Friday, November 6, 2009

Humpday **1/2


Director: Lynn Shelton
Cast: Mark Duplass, Joshua Leonard, Alycia Delmore

Andrew (Leonard) and Ben (Duplass) were best friends during college but drifted apart as the years went by. Andrew ended up getting married and lives with his wife Anna (Delmore) in Seattle where Ben, who's coming back from a long term stay in Chiapas-where he did art with natives- irrupts one early morning unannounced.
Suddenly Ben finds himself in a strange party with Andrew's new friends; a group of hippies, artists and swingers.
While Anna sits at home waiting with a cold dinner, Ben gets drunk, high and agrees to do an art project with Andrew.
Said project, a movie which they will submit to the local Humpfest, will feature them having sex. The following morning trying to hide behind and accuse the hangover they rekindle their talk and realize this is something they actually want to do to prove how one of them isn't as "Kerouac" as he thinks and the other isn't completely "white picket fences".

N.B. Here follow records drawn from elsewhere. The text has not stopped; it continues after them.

DFT results

Formula, System, Theory, "Distance from the F atom to its nearest neighbour, Be (charge +1) [Å]", "Distance from the F atom to its nearest neighbour, Be (charge -1) [Å]"
bromellite (BeO), F interstitial, DFT-HSE06, 1.67, 1.58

DFT results

formula	symmetry	case	method	remark	result
tetragonal AsCu3Te4	I-42m	neutral C_i, supercell size: 32 atoms	DFT-HSE06	-	mean density of states in a window of roughly ±0.4 eV centred on EF 0.231 states/eV per atom
CaMg2Cu2	C2/m	neutral Mg-on-Cu antisite, 45-atom cell	DFT (LDA)	-	mean density of states in a window of roughly ±0.4 eV centred on EF 0.437 states/eV per atom
orthorhombic CrN6Ti3Zr2	Amm2	neutral V_N (site 5 of 6), supercell size: 24 atoms	DFT-HSE06	-	mean density of states in a window of roughly ±0.4 eV centred on EF 0.269 states/eV per atom; spin polarization near the Fermi level -10.26 %; net spin magnetic moment per cell 6.594 μB; maximum site-projected spin moment 3.035 μB
Zn2VFe3O8	R-3m	F substituting for O (next to 3 Fe and 1 Zn), 1 in 16	DFT-r2SCAN	doubtful: the cells may differ in a second way, such as a distortion that only some of them made, so their differences needn't come from the stated change	mean density of states in a window of roughly ±0.4 eV centred on EF 0.361 states/eV per atom; spin polarization near the Fermi level -10.14 %; net spin magnetic moment per cell 31.95 μB; maximum site-projected spin moment 4.002 μB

Writer/director Shelton has some interesting points of view about how heterosexual males choose to bond and the movie has some really funny moments, that don't necessarily involve sexual orientation stereotypes.
As the movie builds up to the imminent encounter, to take place at the "Bonin' Motel", it's not so much the characters who begin to falter and doubt, but the filmmaker herself.

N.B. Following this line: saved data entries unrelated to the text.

Simulation summary

Task: estimate the r2SCAN-L result for Mg2HgO3 (P2/m).
Answer: reflectance at 589 nm 18.81 %, refractive index at 589 nm 2.464, extinction coefficient at 589 nm 0.374, refractive index at 193 nm 1.605 and extinction coefficient at 193 nm 0.724

Q: What does r²SCAN give for TaW$_2$Ti$_4$Cr$_2$ (C2/m)?
A: The density of states within about 0.2 eV of the Fermi level is 1.185 states/eV per atom.

Task: estimate the r²SCAN result for In$_4$BP$_3$As$_2$ (Imm2).
Answer: mean electron mass 0.27 electron masses

Task: estimate the r2SCAN+D3(BJ) result for purple plague (AuAl2) (Fm-3m) (+2% uniaxial strain along [110]).
Answer: volume 18.1 Å³ per atom
Experimentally, unstrained AuAl2 (Fm-3m) has a volume of 18.00 Å³/atom (diffraction).

Task: estimate the MS1 result for Zr$_2$NiSi$_2$ (Immm).
Answer: density of states within about 0.2 eV of the Fermi level 0.648 states/eV per atom

Q: What does r²SCAN give for Ti$_2$ScN (R3m)?
A: The density is 4.238 g/cm³, the mean distance to the nearest neighbour is 2.345 Å, the lattice constant a is 3.071 Å, the lattice constant c is 22.27 Å and the mean distance from the Sc site to its 12 nearest neighbours is 3.100 Å.

Q: What does PET-OMat-S (machine-learned potential) give for CuTa$_2$O$_6$ (P4$_2$/mnm) (uniaxial strain ∥ [110]: -1.5%)?
A: The energy relative to the unstrained cell is 0.610 meV/atom and the uniaxial stress, positive in tension is -1.515 GPa.

Task: estimate the r²SCAN result for Mo2FePt9 (P4/mmm) (on the lattice of Cr2FePt9).
Answer: density of states within about 0.4 eV of the Fermi level 0.923 states/eV per atom, spin polarisation near the Fermi level 4.60 %, shear modulus (Hill average) 99.86 GPa, Young's modulus (Hill average) 269.3 GPa, elastic constant C11 388.3 GPa and elastic constant C12 268.4 GPa

Q: What does MACE-MPA-0 (machine-learned potential) give for Cu$_2$ZnPbS$_4$ (Ama2)?
A: The energy of formation is -0.36 eV per atom.

Q: What does PBEsol give for PbHg$_2$ZnTe$_4$ (R3m)?
A: The volume is 35.3 Å³ per atom.

Task: estimate the HSE12 result for Hg$_5$MgSe$_5$Te (Pmm2).
Answer: calculated smallest direct gap 0.507 eV

Task: estimate the SevenNet-0 (machine-learned potential) result for BaHSeI (P6$_3$mc).
Answer: lowest optical phonon at the zone centre (negative if imaginary) 17.24 cm⁻¹

Task: estimate the r²SCAN result for RbLiHfF$_6$ (P312).
Answer: calculated smallest direct gap 8.286 eV

Q: What does PET-MAD-S 1.6 (machine-learned potential) give for PbSn$_2$HgSe$_4$ (Cmmm)?
A: The bulk modulus is 53 GPa.

Q: What does PET-OMat-S (machine-learned potential) give for Cd$_2$Pb (Fm$\bar{3}$m)?
A: The lowest optical phonon at the zone centre (negative if imaginary) is 55.93 cm⁻¹.

Q: What does HSE06 give for Ga$_5$Al$_2$Sb$_7$ (I$\bar{4}$m2) (uniaxial strain ∥ [001]: -1.2%)?
A: The calculated band gap is 1.01 eV.

Task: estimate the rev-vdW-DF2 result for ZrNAt (Pmmn).
Answer: mean electron mass 0.38 electron masses

Q: What does SOGGA give for AlB2-type YSi$_2$ (shear strain of +1.12% between the [1$\bar{1}$00] and [11$\bar{2}$0] directions)?
A: The calculated band gap is 0.00 eV.
Experimentally, unstrained YSi2 (phase not stated) has a band gap of 0 eV (metallic, no gap).

Task: estimate the PBEsol+D3 result for BaGeAs$_2$O$_8$ (C2/m) ((001)-plane biaxial strain: -1.6%).
Answer: calculated smallest direct gap 3.189 eV

Q: What does LDA give for K$_2$Hf$_2$O$_5$ (C2/m) (remark: doubtful: it includes the strain energy of another functional's geometry)?
A: The energy of formation is -3.10 eV per atom.

Task: estimate the r²SCAN result for Nb$_3$Co (P4/mmm).
Answer: net moment 0.30 μB per atom

Q: What does PBEsol give for ordered SrSe$_{0.25}$Te$_{0.75}$ (Cmmm)?
A: The energy of formation is -1.80 eV per atom.

Task: estimate the PET-OMat-S (machine-learned potential) result for MnRh$_5$Ga$_6$ (Immm).
Answer: energy of formation -0.55 eV per atom

Task: estimate the PBEsol result for Fe$_3$Al$_2$Ge (P$\bar{3}$m1) (at the lattice parameters of Fe$_3$Al$_2$Si).
Answer: mean distance to the nearest neighbour 2.406 Å and mean distance from the Ge site to its 8 nearest neighbours 2.413 Å

Q: What does PET-OMat-S (machine-learned potential) give for Hf$_6$Ga$_2$C (P4/mmm) (at the lattice parameters of Ti$_6$Ga$_2$C)?
A: The shear modulus (Hill average) is 110.2 GPa, the Young's modulus (Hill average) is 290.0 GPa, the elastic constant C11 is 445.2 GPa, the elastic constant C12 is 183.2 GPa, the elastic constant C13 is 196.2 GPa and the elastic constant C33 is 337.9 GPa.

Task: estimate the PET-OMAD-S (machine-learned potential) result for Y4PAsSb2 (P2/m).
Answer: shear modulus (Hill average) 42.52 GPa, Young's modulus (Hill average) 106.8 GPa, Poisson's ratio (Hill average) 0.256, longitudinal speed of sound in a polycrystal 4.763 km/s, transverse speed of sound in a polycrystal 2.726 km/s and elastic Debye temperature 306.0 K

Task: estimate the r2SCAN+rVV10 result for Hf3Ti3CoSeS (P-6).
Answer: energy of formation -0.81 eV per atom

Task: estimate the PBEsol result for AuAg$_2$Bi$_4$ (C2/m) (at the lattice parameters of AuAg$_2$Sn$_4$).
Answer: elastic Debye temperature 127.8 K

Task: estimate the r²SCAN result for a sheet of Sn2SeTe (-1% biaxial strain in its plane).
Answer: mean electron mass 0.16 electron masses

Task: estimate the PBEsol result for InGa4P4Sb (Imm2) (-1% biaxial strain in the (001) plane) (remark: doubtful: the gap is so narrow that the bands may be crossed or inverted).
Answer: calculated band gap 0.05 eV

Q: What does PBEsol give for HfTiO4 (P4/nmm)?
A: The volume is 9.9 Å³ per atom.

Task: estimate the SevenNet-0 (machine-learned potential) result for ordered Sn$_{0.75}$Si$_{0.25}$ (I$\bar{4}$2d).
Answer: energy of formation 0.19 eV per atom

"What exactly about two straight dudes having sex on camera is a great piece of art?" asks Ben as he sits next to his buddy half naked.

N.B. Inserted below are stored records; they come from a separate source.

LC-ωPBE-D3(BJ)/SMD//B3LYP-D4 gives the aqueous cleavage of the Si-O bond of SiF2-O in the ring SiF2O(SiH2O)2 (a cluster model of strained SiO2) by acid hydrolysis with H3O⁺ (3 further explicit waters, etchant at 1 mol/L, associative path) (remark: this method missed its lab check; in ωB97M-V/SMD it lies below a neighboring minimum, so is no barrier from that side; probably too high, as the hydronium must stay beside the bond) a Gibbs energy of the first transition state relative to the separated reactants (Si-O forms, 25 °C) of 71.8 kJ/mol and a Gibbs energy of the third transition state relative to the separated reactants (Si-O breaks and H transfer, 25 °C) of 66.3 kJ/mol.
ωB97M-V/C-PCM//B3LYP-D4 predicts that the aqueous cleavage of the Si-Cl bond of Si(SiH3)3-Cl (a cluster model of silicon after a halogen's etch) by F⁻ (2 further explicit waters, etchant at 1 mol/L, associative path) (remark: this method missed its lab check; no saddle was found, so a constrained structure stands in for it; in ωB97M-V/SMD it lies below a neighboring minimum, so is no barrier from that side) has a Gibbs energy of the first transition state relative to the separated reactants (Si-F forms, 25 °C) of 28.5 kJ/mol.
LC-ωPBE-D3(BJ)/SMD//B3LYP-D4 predicts that the aqueous cleavage of the Ge-Si bond of Ge(OSiH3)2(SiH3)-SiH3 (a cluster model of SiGe under its native oxide) by HF (1 M etchant, 3 more waters treated explicitly, associative channel) (remark: this method missed its lab check; in ωB97M-V/SMD it lies below a neighboring minimum, so is no barrier from that side) has a Gibbs energy of the first transition state relative to the separated reactants (Ge-F forms and 2 H transfers, 25 °C) of 42.1 kJ/mol.
ωB97M-V/C-PCM//B3LYP-D4 gives aqueous Ge-O scission with H2O2 as the etching species (no O-O cleavage, Ge(OH)3-OGe(OH)3 cluster for GeO2) (1 M etchant, 3 more waters treated explicitly, associative channel) (remark: this method missed its lab check; in ωB97M-V/SMD it lies below a neighboring minimum, so is no barrier from that side) a Gibbs energy of the first transition state relative to the separated reactants (Ge-O forms and H transfer, 25 °C) of 38.8 kJ/mol and a Gibbs energy of the second transition state relative to the separated reactants (H transfer, 25 °C) of 43.9 kJ/mol.
ωB97M-V/SMD//B3LYP-D4 gives the aqueous cleavage of the Ge-Si bond of GeF3-SiH3 (a cluster model of SiGe) by OH⁻ (3 further explicit waters, etchant at 1 mol/L, associative path) (remark: this method missed its lab check; no saddle was found, so a constrained structure stands in for it; in ωB97M-V/SMD it lies below a neighboring minimum, so is no barrier from that side) a Gibbs energy of the first transition state relative to the separated reactants (Ge-O forms and H transfer, 25 °C) of 30.0 kJ/mol.
PBE0-D3(BJ)/SMD//B3LYP-D4 gives water attack on cluster-modeled SiO2 (Si(OH)3-OSiH3) with Si-O bond rupture in aqueous solution (neat H₂O, associative path, 3 added explicit H₂O) (remark: this method missed its lab check; in ωB97M-V/SMD it lies below a neighboring minimum, so is no barrier from that side) a Gibbs energy of the first transition state relative to the separated reactants (Si-O forms, 25 °C) of 56.3 kJ/mol, a Gibbs energy of the second transition state relative to the separated reactants (2 H transfers, 25 °C) of 75.1 kJ/mol and a Gibbs energy of the third transition state relative to the separated reactants (H transfer, 25 °C) of 75.4 kJ/mol.
r²SCAN-D4/SMD//B3LYP-D4 gives the aqueous-phase oxidation of SiH3-GeH3 (a model cluster for SiGe) with H2O2 at the Si-Ge bond (1 M etchant, +3 explicit H2O, multi-step oxidation) (remark: this method missed its lab check; in ωB97M-V/SMD it lies below a neighboring minimum, so is no barrier from that side) a Gibbs energy of the first transition state relative to the separated reactants (Si-O forms and 2 H transfers, 25 °C) of 81.4 kJ/mol.
LC-ωPBE-D3(BJ)/SMD//B3LYP-D4 predicts that the aqueous cleavage of the Si-F bond of Si(OH)F2-F by water (helped by HF) (3 further explicit waters, etchant at 1 mol/L, associative path) (remark: this method missed its lab check; in ωB97M-V/SMD it lies below a neighboring minimum, so is no barrier from that side) has a Gibbs energy of the first transition state relative to the separated reactants (Si-O forms, 25 °C) of 34.6 kJ/mol and a Gibbs energy of the second transition state relative to the separated reactants (H transfer, 25 °C) of 8.2 kJ/mol.
PBE0-D3(BJ)/SMD//B3LYP-D4 predicts that the aqueous oxidation of the Si-Si bond of SiHF-Si on an edge of a ten-atom cage cut from silicon and capped with H, as on a (100) face (a cluster model of silicon) by HO2⁻ (3 further explicit waters, etchant at 1 mol/L, multistep oxidation) (remark: this method missed its lab check; no saddle was found, so a constrained structure stands in for it) has a Gibbs energy of the first transition state relative to the separated reactants (Si-O forms, 25 °C) of 26.7 kJ/mol.
LC-ωPBE-D3(BJ)/SMD//B3LYP-D4 gives the solution-phase Si-Si bond oxidation of SiH2(OH)-Si(OH)3 (Si cluster model, oxidizer: H2O2, solvent: water) (1 M etchant, +3 explicit H2O, multi-step oxidation) (remark: this method missed its lab check; in ωB97M-V/SMD it lies below a neighboring minimum, so is no barrier from that side) a Gibbs energy of the first transition state relative to the separated reactants (Si-O forms and 2 H transfers, 25 °C) of 74.2 kJ/mol.
LC-ωPBE-D3(BJ)/SMD//B3LYP-D4 gives the aqueous cleavage of the Si-O bond of SiF3-OSi(NH2)3 (a cluster model of silicon oxynitride) by OH⁻ (3 further explicit waters, etchant at 1 mol/L, associative path) (remark: this method missed its lab check; no saddle was found, so a constrained structure stands in for it) a Gibbs energy of the first transition state relative to the separated reactants (Si-O forms, 25 °C) of 44.4 kJ/mol.
LC-ωPBE-D3(BJ)/SMD//B3LYP-D4 predicts that the aqueous cleavage of the Si-O bond of Si(OH)3-OSi(OH)3 (a cluster model of SiO2) by water (helped by H2SO4) (3 further explicit waters, etchant at 1 mol/L, its parts already together, associative path) (remark: this method missed its lab check; in ωB97M-V/SMD it lies below a neighboring minimum, so is no barrier from that side) has a Gibbs energy of the first transition state relative to the separated reactants (Si-O forms, 25 °C) of 56.3 kJ/mol.
ωB97M-V/SMD//B3LYP-D4 gives the aqueous cleavage of the Si-Si bond of SiH-Si at a corner of a ten-atom cage cut from silicon and capped with H, as on a (111) face (a cluster model of silicon) by water (3 further explicit waters, in pure water, associative path) (remark: this method missed its lab check; in ωB97M-V/SMD it lies below a neighboring minimum, so is no barrier from that side) a Gibbs energy of the first transition state relative to the separated reactants (Si-O forms and 2 H transfers, 25 °C) of 116.2 kJ/mol and a Gibbs energy of the third transition state relative to the separated reactants (2 H transfers, 25 °C) of 128.2 kJ/mol.
PBE0-D3(BJ)/SMD//B3LYP-D4 predicts that the aqueous oxidation of the Si-Si bond of SiH(OH)-Si on an edge of a ten-atom cage cut from silicon and capped with H, as on a (100) face (a cluster model of silicon) by H2O2 (3 further explicit waters, etchant at 1 mol/L, multistep oxidation) (remark: this method missed its lab check; in ωB97M-V/SMD it lies below a neighboring minimum, so is no barrier from that side) has a Gibbs energy of the first transition state relative to the separated reactants (Si-O forms and H transfer, 25 °C) of 68.6 kJ/mol.
ωB97M-V/SMD//B3LYP-D4 predicts that the aqueous cleavage of the Si-O bond of Si(OH)3-OSi(OH)3 (a cluster model of SiO2) by water (3 further explicit waters, in pure water, associative path) (remark: this method missed its lab check; in ωB97M-V/SMD it lies below a neighboring minimum, so is no barrier from that side) has a Gibbs energy of the first transition state relative to the separated reactants (Si-O forms and 2 H transfers, 25 °C) of 76.8 kJ/mol and a Gibbs energy of the second transition state relative to the separated reactants (Si-O breaks and H transfer, 25 °C) of 76.8 kJ/mol.
LC-ωPBE-D3(BJ)/SMD//B3LYP-D4 predicts that Si–H bond cleavage in SiHF2-H by HF2⁻ in aqueous solution (1 M etchant, 3 more waters treated explicitly, associative channel) (remark: this method missed its lab check; no saddle was found, so a constrained structure stands in for it; in ωB97M-V/SMD it lies below a neighboring minimum, so is no barrier from that side) has a Gibbs energy of the first transition state relative to the separated reactants (Si-F forms, 25 °C) of 27.0 kJ/mol.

The question isn't directed to them as much as it is to Shelton, who came up with a cute idea and later had nothing to say with it (as happens a lot lately in "art").
She then has them involve in a conversation that's half profound questioning of our sexual perceptions, half silly conversation- a keg away- from a frat party.
Her postmodernist attempt to question the existence of her own movie feels more like a happy accident than an intention; and in her search for a door into the heterosexual male's mind she only came up with clichés.
Her idea of what it's like to be heterosexual can't help but be stained by very feminist ways of thinking. Even when she might swear she's trying to make the guys seem reasonable, she ends up being condescending to them and towards homosexuality.
When Andrew reminds himself that he's about to star in a movie about "two straight guys boning", Ben instantly asks "how are they going to know that we're straight?".
It's sweet of Shelton to want to explore the fears that lie behind society's take on homosexuality, but when she makes Ben reveal that he had "a moment" with a guy during his teenage years (kudos to Duplass for making this scene seem much deeper than it has any right to be) the whole thing feels reduced to a movie about the incomplete bonding of two college buddies afraid of middle age.
Shelton may not get men in the way she wants, but with Anna she saves the movie from becoming insulting.
She isn't only the most grounded character in the film (a lot is owed to Delmore's bittersweet, mature performance) but she's also the only one who seems to have a life outside the screenplay.
Her dialogues are more planned and thought out than anything the boys have to say and even when she suggest to her husband that he should get "that thing" out of his system, she seems to be talking from a place of pure empathy and even love.
She also has a confession of her own and even if it's not a mindfuck of a revelation it feels more human and real than anything else featured here.
Sadly, "Humpday", like its characters, is never as open minded as it wants to be.